Sometimes, when you measure things, you need to really really be very detailed about how much you have, and other times it’s more of a ballpark figure. One of my friends insists in measuring everything to the meniscus in the kitchen, even when adding a tablespoon to 10 cups of something else. It doesn’t matter on that scale.
In the lab, it depends on your equipment. You can pipette 5 microliters with the P200 Gilson, or 5.0 with the P20, or 5.00 with the P5 (NB. I didn’t look this up so I might be wrong in the details, but you get the idea.) 1
In adding things, you’re going to want to go with the lowest number of decimal points of the numbers you start with2. Adding 4.88 microliter to 10 microliter gives you 15 microliter, not 14.88. This has to do with the above pipettes. The bigger one can’t tell the difference between 10.04 and 9.99, so it’s just “10”. The smaller one can tell you have exactly 4.88, but if you don’t know whether you’re adding that to 9.99 or 10.04, you can’t say that you have 14.88 microliters in the end. You might have a bit more or less. So, 15 is the closest you can get to the actual amount in your tube.

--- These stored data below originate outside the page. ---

Computed values

CCa3N2O2 (P-3m1) | r2SCAN | formation enthalpy: -2.10 eV atom⁻¹
strontium aluminum silicide SrAl2Si2 (I4/mmm) | r2SCAN | formation enthalpy: -0.29 eV atom⁻¹
tetragonal inverse spinel magnesium orthostannate | r2SCAN | V/N: 11.5 Å³ per atom
sodium nickel germanide NaNiGe (P4/nmm) | r²SCAN+rVV10 | formation enthalpy: -0.21 eV atom⁻¹
Cl2F2Zr (I4/mmm) | r²SCAN+rVV10 | calculated Eg^dir: 3.10 eV
ZrO2 with an O vacancy on a threefold site next to Ti and Nb (Δμ(O) = −4 eV) | VASP (PBEsol, Makov-Payne) | thermal ionization energy of the first trapped electron: 1.54 eV | defect relaxation energy for the first captured electron: 0.724 eV | first-electron optical trap depth: 2.27 eV | U (correlation energy): 0.539 eV | Eb: 0.0321 eV
C3CsFeN3 (Fm-3m) | r²SCAN+rVV10 | formation enthalpy: -0.19 eV atom⁻¹
SrYNi4 (F-43m) | r2SCAN | site magnetic moment (max.): 0.07 Bohr magnetons | magnetisation μ0M: 0.03 T | magnitude of the spin polarisation P at the Fermi energy: 18 %
AgBa2O2I (R-3m) | r²SCAN+rVV10 | V/N: 28.3 Å³ per atom
lithium–oxygen complex in a film of Ga20In16N36 of thickness 400 nm and dopant density 1.6×10¹⁷ cm⁻³ | VASP (HSE06 on PBE+U geometries) | log10(τ_SRH): -9.29 s | open-circuit photovoltage: 1.26 V
Sr(OH)2 (strontium hydroxide) (Pnma) | r²SCAN+rVV10 | V/N: 11.4 Å³ per atom
silver beryllium indium telluride AgBe2InTe4 (I-4) | HSE06 | calculated Eg^dir: 1.64 eV
ScHF (R-3m) | vdW-DF-cx | V/N: 11.3 Å³ per atom
Lu2O2S (lutetium oxysulfide) (P-3m1) | G0W0@r²SCAN | smallest direct quasiparticle gap from G0W0 on top of r2SCAN: 4.78 eV | energy of the minimum direct gap above Eg in r²SCAN-based G₀W₀: 0.04 eV [lab value: optical gap = 4.48 eV (at an unstated temperature, by diffuse reflectance, on a powder)]
Sc2Pd2Pb intermetallic (P4/mbm) | PBEsol | D_calc: 8.92 g/cm³ | N(EF): 0.58 per eV per atom
Si: the Si(001) surface with 1 N, 3 P and 2 H added, and 3 Si removed, structure 3b3d63 | r2SCAN | energy referenced to the starting point: -0.29 eV
nickel beryllium carbide Ni2Be4C (I4/mmm) | r2SCAN | D_calc: 4.77 g/cm³ | energy relative to competing phases: 296 meV atom⁻¹ | atomisation energy per atom: 4.68 eV atom⁻¹ | N(EF): 0.21 per eV per atom
Li2Pt (P6/mmm), (11-20) surface | r2SCAN | work function φ: 3.08 eV
CuRhO2 (P63/mmc) | r2SCAN | calculated bandgap energy: 1.00 eV [lab value: CuRhO2 (3-layer polytype, R-3m): band gap = 1.9 eV (powder, absorption edge in diffuse reflectance)]
sodium calcium tantalum oxide NaCa9TaO12 (P3m1) | a learned potential, which relaxed it where DFT didn't | relaxed volume (MLIP only): 13.93 Å³ per atom | formation energy after relaxation with a machine-learned potential only: -3.176 eV atom⁻¹ | ML-predicted energy above hull at the ML-relaxed geometry: 57 meV atom⁻¹
4H-SiC, doped with 10^20.2 cm⁻³ Al, grown at 2100 °C with anion share 0.8 | VASP (PBEsol with hybrid band edges) | log10 of the free hole concentration p in cm⁻³: 17.71 | dopant supersaturation: -0.00436 eV
Mg2NiZn3 intermetallic (R-3m) | r2SCAN | net spin moment: 0.00 Bohr magnetons per atom
CeZrRe4 intermetallic (P-3m1) | PBE | V/N: 18.3 Å³ per atom
cesium lutetium oxide CsLuO2 (P63/mmc) | r²SCAN+rVV10 | calculated bandgap energy: 2.95 eV
F6ITl (R-3) | r²SCAN, averaged at 300 K | mean hole effective mass mh*: 1.80 m₀
silver indium zirconium sulfide AgInZrS4 (Imma) | PBEsol | formation enthalpy: -0.91 eV atom⁻¹
barium platinum silicide BaPtSi3 (I4mm) | PBE | D_calc: 6.96 g/cm³ | energy relative to competing phases: -40 meV atom⁻¹ | atomisation energy per atom: 4.84 eV atom⁻¹ | N(EF): 0.34 per eV per atom
potassium tin telluride K2SnTe2 (Pnma) | HSE06 | calculated Eg^dir: 1.61 eV
BiSbBr6 (R3) | optB86b-vdW | net spin moment: 0.00 Bohr magnetons per atom
CdO4PRb (P63) | a hybrid's calculation of manganese's light (HSE06 ΔSCF on r²SCAN+U's structure, scaled to measurement) | Mn²⁺ photoluminescence (PL) energy: 2.32 eV
BiBrCdO2 (015) (Amm2), against: water | r²SCAN+rVV10 | ionisation potential (IP) with the slab's exchange-correlation functional: 5.81 eV | electron affinity calculated with the slab's functional: 3.66 eV
Hf2O5Se2Y2 (I4/mmm) | r2SCAN | V/N: 17.2 Å³ per atom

Summary: 10 + 4.88 = 15 (and not 14.88)
You can’t just add extra numbers after the decimal point. This 15 is not the same as 15.0
In multiplying numbers you need to stick with the lowest number of significant digits2. If you have 17.25 ml of a 7.7 M solution, you have 1.3 × 10^2 mmol altogether (not 132.825) because 7.7 only has two significant digits.
Summary: 7.25 × 7.7 = 1.3 × 10^2 (and not 132.825)
Again, you can’t just add extra significant digits. You don’t know if it’s 1.30 × 10^2 or 1.33 × 10^2
So (and here’s the point of all of this) why are version of the World Wide Web expressed in two significant digits if we went straight from web 1.0 to web 2.0?
Because it’s not counted that way. Far too much detail here, but basically the number before the dot indicates which major release it is (a change here means the internals have been heavily messed with), and the number after which minor release. There is often a third number (e.g. R is currently 2.9.2), where the third number is bug fixes.
Usually the shift from 0 to 1 means that the version is considered stable. This means that a certain amount of timidity results in this for one software package: 0.999375-31.
This is a great summary on significant figures, which always becomes an issue in first year physics (and I’m sure other science) labs. As for software programs – Bob seems to have covered it.
I know it’s releases. Still, why go from .0 to .0?
Shouldn’t we be on web 2.4 by now?
Bob’s a nerd and missed the point.
I want my Web 2.4.
What I’d really want is a Web 2.47. I like the sound of it. Maybe if we go back and re-measure the whole web thingy with more accurate tools? (or precise, which was it now?)
If it’s a number less than 10, aren’t we supposed to write it out in full?
Web two point four seven. Hmmm, boats ain’t being floated.
hmm…i thought maybe it just sounds cooler/more pro if it was web 1.0 or 2.0, like “007”. but Bob’s explanation of it makes more sense.